The Mint prints Greenbacks as soon a practicable. Printed USDs are sent to banks with defined reserve requirements to enable introduction as a USD currency in the public space as quickly as possible. The money supply grows in greenbacks USD and shrinks in FRNs as collected FRNs pays off FED debt, and all obligations denominated in FRNs decreases the National debt and FRN money supply.

After the bank holiday, next phase is the devaluation of FRNs relative to the greenbacks. These devaluation steps may be large in percentage, for example in 10% increments. Individuals, businesses and state governments and even the FED surviving accounts rapidly convert their FRNs to USD to save value, providing more FRNs to the US government to pay off the National debt as FRN interest payments to the FED rapidly decreases to xero.
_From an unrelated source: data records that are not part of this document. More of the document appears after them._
formula & theory & remark & per-atom formation energy [eV atom⁻¹] \\
\hline
amorphous Ge94Ta6 oxide & ML-r2SCAN meta-GGA & a learned potential made the glass & -2.2 \\
non-crystalline gallium-germanium-selenium (8 at.% Ga, 38 at.% Ge and 54 at.% Se) & ML-r2SCAN+D3 & a learned potential made the glass & -0.2 \\
non-crystalline Ta-Mg-Si-O (cation ratio Ta:Mg:Si = 39:35:26) & ML-r2SCAN meta-GGA & a learned potential made the glass & -3.0 \\
non-crystalline arsenic-antimony-selenium (18 at.% As, 21 at.% Sb and 61 at.% Se) & ML-r2SCAN+D3 & a learned potential made the glass & -0.1 \\
amorphous Te79Mg21 oxide & ML-r2SCAN meta-GGA & a learned potential made the glass & -1.7 \\
amorphous Si52Ta43Al5 oxynitride with 28% N & ML-r2SCAN meta-GGA & a learned potential made the glass & -2.3 \\
amorphous Ga14Si12Te74 & ML-r2SCAN+D3 & a learned potential made the glass & 0.0 \\
non-crystalline germanium-antimony-tellurium (4 at.% Ge, 17 at.% Sb and 79 at.% Te) & ML-r2SCAN+D3 & a learned potential made the glass & 0.1 \\
non-crystalline Y-doped SiO2 (5 cation % Y) & ML-r2SCAN meta-GGA & a learned potential made the glass & -3.0 \\
non-crystalline gallium-germanium-antimony-tellurium (49 at.% Ga, 20 at.% Ge, 15 at.% Sb and 16 at.% Te) & ML-r2SCAN+D3 & a learned potential made the glass & -0.2 \\
non-crystalline Si16.7Al9.2Sc8.8Y5.2O44.6N15.7 & ML-r2SCAN meta-GGA & a learned potential made the glass & -2.7 \\
amorphous As45La27Al28 oxide & ML-r2SCAN meta-GGA & a learned potential made the glass & -2.8 \\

- RhF3 (No. 167), Co_Rh, at the allowed chemical potentials that minimize its formation energy: ML-r2SCAN with HSE06 band edges (remark: further charges may be stable) formation energy at the VBM for charge state -1 2.26 eV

Values estimated by a neural network for known or invented materials (not simulated directly)

[ML-DFT-PBEsol] V4GaC3 (P63/mmc), (10-10) surface: work function = 4.30 eV
[ML-DFT-r2SCAN] amorphous Ni76Al20P4 (remark: a learned potential made the glass): density = 7.59 g/cm³
[ML-DFT-r2SCAN] a-SiO₂/(Rb,Nd)Ox/a-HfO₂ (Rb:Nd = 75:25 in the interlayer) (remark: a learned potential made the glass; this method failed a lab check; the HfO2 is largely crystalline): threshold shift = -1.771 V
[ML-HSE06 + spin-orbit coupling] Al0.3125Ga0.6875As/Zn0.875Cd0.125Se0.9375Te0.0625 on GaAs(001) (remark: this method failed a lab check): hole barrier from the first layer into the second = 0.57 eV
[ML-DFT-r2SCAN] LaPt4Sb (F-43m): estimated band gap = 0.00 eV
[ML-DFT-r2SCAN] NaBa₂SbO₄ (P4/mmm, No. 123): mean electron effective mass = 0.59 electron masses
[ML-G0W0 with spin-orbit coupling] AlMg₂AgS₄ (I4̄2m, No. 121): estimated band gap = 4.21 eV
[ML-DFT-r2SCAN] amorphous Fe68Co18Hf14 (remark: a learned potential made the glass; the modulus is about 15% above a fully relaxed glass's): Young's modulus = 142 GPa
[ML-DFT-r2SCAN] Th₂Sb₂Te (I4/mmm, No. 139): formation energy = -1.14 eV per atom
[an ML model of a dielectric-dependent hybrid + spin-orbit coupling] AgNbO3/PbSnO3 on K0.5Na0.5Ta0.25Nb0.75O3(001) (remark: this method failed a lab check): electron barrier from the first layer into the second = 0.68 eV
[ML-DFT-r2SCAN] Cs2Te2Se (Pnma): shear modulus = 6.6 GPa
[ML-DFT-r2SCAN] Zn₄OsSc₅ (R3̄m, No. 166): plasma frequency = 3.67 eV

According to ML-r2SCAN with HSE06's shift, glassy Si30.1Ca5.7O61N3.2 (remark: a learned potential made the glass; this method failed a lab check) has a refractive index n at λ = 633 nm of 1.547.
According to ML-r2SCAN with HSE06's shift, amorphous Sc34Hf28Cu27Al11 oxide (remark: a learned potential made the glass; this method failed a lab check) has a refractive index n at λ = 633 nm of 2.062.
According to ML-r2SCAN with HSE06's shift, amorphous Si88Y12 oxynitride with 6% N (remark: a learned potential made the glass; this method failed a lab check) has a refractive index n at λ = 633 nm of 1.566.
At the ML-r2SCAN with HSE06's shift level, glassy Li-doped Nb2O5 (4 cation % Li) (remark: a learned potential made the glass; this method failed a lab check) shows a refractive index n at λ = 633 nm of 2.134.
According to ML-r2SCAN with HSE06's shift, glassy (Si0.84Zr0.16)O2 (remark: a learned potential made the glass; this method failed a lab check) has a refractive index n at λ = 633 nm of 1.553.
According to ML-r2SCAN with HSE06's shift, glassy Sn-Si-P-O (cation ratio Sn:Si:P = 44:35:21) (remark: a learned potential made the glass; this method failed a lab check) has a refractive index n at λ = 633 nm of 1.711.
At the ML-r2SCAN with HSE06's shift level, glassy Ge/Ti-doped Ta2O5 (13 cation % Ge and 9 cation % Ti) (remark: a learned potential made the glass; this method failed a lab check) shows a refractive index n at λ = 633 nm of 2.072.
According to ML-r2SCAN with HSE06's shift, glassy B21.1Al16.5Si3.7O48.1N10.6 (remark: a learned potential made the glass; this method failed a lab check) has a refractive index n at λ = 633 nm of 1.636.
According to ML-r2SCAN with HSE06's shift, glassy titanium-niobium-nitrogen-hydrogen (38 at.% Ti, 7 at.% Nb, 33 at.% N and 22 at.% H, ρ = 2.419 g/cm³) (remark: a learned potential made the glass; this method failed a lab check) has a refractive index n at λ = 633 nm of 2.66.
According to ML-r2SCAN with HSE06's shift, glassy (Zr0.48Hf0.27Te0.25)O2 (remark: a learned potential made the glass; this method failed a lab check) has a refractive index n at λ = 633 nm of 2.130.
According to ML-r2SCAN with HSE06's shift, glassy Hf-Al-Si-O (cation ratio Hf:Al:Si = 40:33:27) (remark: a learned potential made the glass; this method failed a lab check) has a refractive index n at λ = 633 nm of 1.802.
According to ML-r2SCAN with HSE06's shift, amorphous Si48Zn32Al20 oxide (remark: a learned potential made the glass; this method failed a lab check) has a refractive index n at λ = 633 nm of 1.615.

Neural-network predictions for real and hypothetical materials (not first-principles results).

We ran ML-HSE06 with spin–orbit coupling on the junction between Al<sub>0.75</sub>Ga<sub>0.25</sub>N and In<sub>0.25</sub>Al<sub>0.6875</sub>Ga<sub>0.0625</sub>N, strained to GaN (10−10) (remark: this method failed a lab check) and found that its hole barrier from the first layer into the second is -0.2 eV.
When the junction between In<sub>0.3125</sub>Al<sub>0.6875</sub>P and Al<sub>0.3125</sub>Ga<sub>0.6875</sub>As<sub>0.5625</sub>Sb<sub>0.4375</sub>, strained to GaAs (001) is calculated with ML-HSE06 with spin–orbit coupling (remark: this method failed a lab check), the hole barrier from the first layer into the second is -1.3 eV.
We ran ML-HSE06 with spin–orbit coupling on the junction between Ge<sub>0.90625</sub>Sn<sub>0.09375</sub> and Al<sub>0.1875</sub>Ga<sub>0.8125</sub>As<sub>0.875</sub>P<sub>0.125</sub>, strained to Si<sub>0.75</sub>Ge<sub>0.25</sub> (110) (remark: this method failed a lab check) and found that its hole barrier from the first layer into the second is 1.0 eV.
When MgS0.4375Se0.5Te0.0625/In0.25Ga0.75As0.5Sb0.5 on InP(001) is calculated with ML-HSE06 with spin–orbit coupling (remark: this method failed a lab check), the hole barrier from the first layer into the second is -2.1 eV.
We ran ML-HSE06 with spin–orbit coupling on the junction between Al<sub>0.3125</sub>Ga<sub>0.6875</sub>As and Zn<sub>0.875</sub>Mg<sub>0.125</sub>Se, strained to GaAs (001) (remark: this method failed a lab check) and found that its hole barrier from the first layer into the second is 0.9 eV.
We ran ML-HSE06 with spin–orbit coupling on the junction between CdSe and AlP, strained to InP (001) (remark: this method failed a lab check) and found that its hole barrier from the first layer into the second is -0.2 eV.
We ran ML-HSE06 with spin–orbit coupling on GaAs0.5Sb0.5/In0.3125Ga0.6875P on InP(001) (remark: this method failed a lab check) and found that its hole barrier from the first layer into the second is 0.5 eV.
We ran ML-HSE06 with spin–orbit coupling on the junction between In<sub>0.75</sub>Al<sub>0.25</sub>As<sub>0.1875</sub>P<sub>0.8125</sub> and GaAs<sub>0.9375</sub>Sb<sub>0.0625</sub>, strained to GaAs (110) (remark: this method failed a lab check) and found that its hole barrier from the first layer into the second is -0.4 eV.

A fitted model's guesses for possibly hypothetical materials:

When Ba2Ni(FeO3)2 in #166 is calculated with ML-r2SCAN+U shifted to the HSE06 gap, the lowest photon energy with direct absorption coefficient α_dir ≥ 10 μm⁻¹ is 4.13 eV. We ran ML-r2SCAN shifted to the HSE06 gap + spin-orbit coupling on Li6I5Br in C2/m and found that its lowest photon energy with direct absorption coefficient α_dir ≥ 10 μm⁻¹ is 5.71 eV. We ran ML-r2SCAN+rVV10 shifted to the HSE06 gap on the silver cadmium chloride AgCd5Cl12 in #12 and found that its lowest photon energy with direct absorption coefficient α_dir ≥ 10 μm⁻¹ is 2.39 eV. When the francium rubidium chromium bromide Fr2RbCrBr6 in #225 is calculated with ML-r2SCAN+U+rVV10 shifted to the HSE06 gap, the lowest photon energy with direct absorption coefficient α_dir ≥ 10 μm⁻¹ is 3.92 eV.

At the ML-DFT-HSE06 level, CaCd2Sb2 [P-3m1] shows an estimated Eg of 0.77 eV.

According to ML-DFT-HSE06, Al₂Fe₃Bi₂O₆F₆ [P3m1] has an estimated Eg of 2.35 eV.

According to ML-DFT-HSE06, Ca₂ScAlO₅ [Pnma] has an estimated Eg of 5.21 eV.

At the ML-DFT-HSE06 level, K₂Zr₃OF₁₂ [R3̄m] shows an estimated Eg of 7.65 eV.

Within ML-r2SCAN+rVV10, Cmcm InVO4(010) on P2/c Lu2WO6(001) is found to have a shortest nearest-neighbour distance across the interface of 1.93 angstrom.
zinc sulfide (111)A [F-43m] covered by CuAl(001) [C2/m] was studied in ML-r2SCAN+rVV10, where its shortest nearest-neighbour distance across the interface equals 2.25 angstrom.
Within ML-r2SCAN+rVV10, boron phosphide (110) [F-43m] covered by niobium diarsenide (001) [C2/m] is found to have a shortest nearest-neighbour distance across the interface of 2.18 angstrom.
Within ML-r2SCAN+rVV10, LuPd(100) [Pm-3m] covered by cobalt disilicide (110) [Fm-3m] is found to have a shortest nearest-neighbour distance across the interface of 2.51 angstrom.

Crystal; Symmetry; Method; Result
Be4HgSi5As10; C2; ML-r2SCANh; optical permittivity ε_opt 10.3
spinel CdLu2S4; -; ML-DFT (r2SCAN); high-frequency dielectric constant ε∞ (r2SCAN) 5.65
C7H5BrO3; P-1; ML-r2SCAN and r2SCAN+rVV10; optical permittivity ε_opt 3.15
PHCN; P2_13; ML-DFT (r2SCAN); high-frequency dielectric constant ε∞ (r2SCAN) 3.63
ScVMoO7; Pnma; ML-DFT (r2SCAN); optical permittivity ε_opt 3.72
InTa2Pr2SbO12; R-3; ML-r2SCANh; optical permittivity ε_opt 4.12
CaTi2O5; P-1; ML-HSE06, on the structure from r2SCANh; HSE06 electronic dielectric constant 4.34
NaK3H4; Pm-3m; ML-DFT (r2SCAN); optical permittivity ε_opt 2.57
CaYO3; Immm; ML-hybrid DFT (HSE06); optical permittivity ε_opt 3.30
ScAsTe3; R3; ML-DFT (r2SCAN); optical permittivity ε_opt 16.3
TlKO2; I4_1/amd; ML-hybrid DFT (HSE06); optical permittivity ε_opt 4.49
α-lanthanum scandium borate; -; ML-DFT (r2SCAN); optical permittivity ε_opt 3.55
AuMoCaO5; P2_1; ML-HSE06, on the structure from r2SCAN; HSE06 electronic dielectric constant 4.30
IrTaAlO6; C2/m; ML-HSE06, on the structure from r2SCAN; optical permittivity ε_opt 6.06
Ca2RuO4 (dicalcium ruthenate); Pbca; ML-hybrid DFT (HSE06); optical permittivity ε_opt 4.84
FeMn3Ca9N10; P-1; ML-DFT (r2SCAN); optical permittivity ε_opt 8.1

Values estimated by a neural network.

* VPd2 on AlGaSb2(001): ML-r²SCAN interface energy -0.2 J/m^2
* Cu1 K1 Na1 O4 Si1 [Pbca, no. 61]: ML-r2SCAN+U and PBEsol+U ε_∞ 3.2
* Cr1 Ga3 Te6 [P21/m, no. 11], (10-1) surface plane: ML-RPBE RPBE ΔE_ads(*N) 1.5 eV
* In0.6875Ga0.3125As0.875Sb0.125/InxGa1−xAs (x = 0.9375) heterojunction, (001) orientation, at the in-plane lattice constant of InAs: ML-HSE06 + SOC (remark: this method failed a lab check) conduction band offset of In0.9375Ga0.0625As with respect to In0.6875Ga0.3125As0.875Sb0.125 0.0 eV
* pyrochlore neodymium dititanate: ML-r²SCAN static relative permittivity 179
* Al5 Ge5 V2 [Cmcm, no. 63], (001) surface plane: ML-r²SCAN surface energy σ 1.0 J/m^2
* CaF2(111)/Ba2MgWO6(110) stack: ML-r2SCAN+rVV10 with HSE06 band edges valence band offset of CaF2 with respect to Ba2MgWO6 -2.8 eV
* CrIn2Fe2F15 [Cmmm]: ML-r2SCAN+U (remark: without LO-TO splitting) top zone-centre optical mode 662 cm^-1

The FRN to USD convertibility shall reach 10:1, in that 10 FRNs are converted to 1 USD within a couple of months. There is no longer a government deficit by operation of law as the US government can print greenbacks USD at will, as converted and collected FRNs to pay off the government National debt in devalued FRNs.

Banking experts will obviously be needed to review this general plan and work out the details. But this is how to eliminate federal deficits, the National Debt, and render the FED an empty shell, the facilities and machinery of which are seized by the US government and renamed the Bank of the United States, as FED employees are given the option to quit the FED and immediately become federal Bank of the United States employees, retaing their positins. As the bullion certificates come on line, the greenback USDs are, by a conversion rate adjustments, backed directly by bullion, rendering the greenback USD an exceedingly strong fiat currency, the premier currency of the world.

The purpose of this plan is to destroy the value of the fiat FRN and remove it from circulation and to dissolve the federal reserve system owned by private banks, and respectively replaced by, an interest free fiat greenback US dollar backed by a real money bullion currency regime and create the Bank of the United States entirely owned by the American people.

Now go watch “trading places” one more time.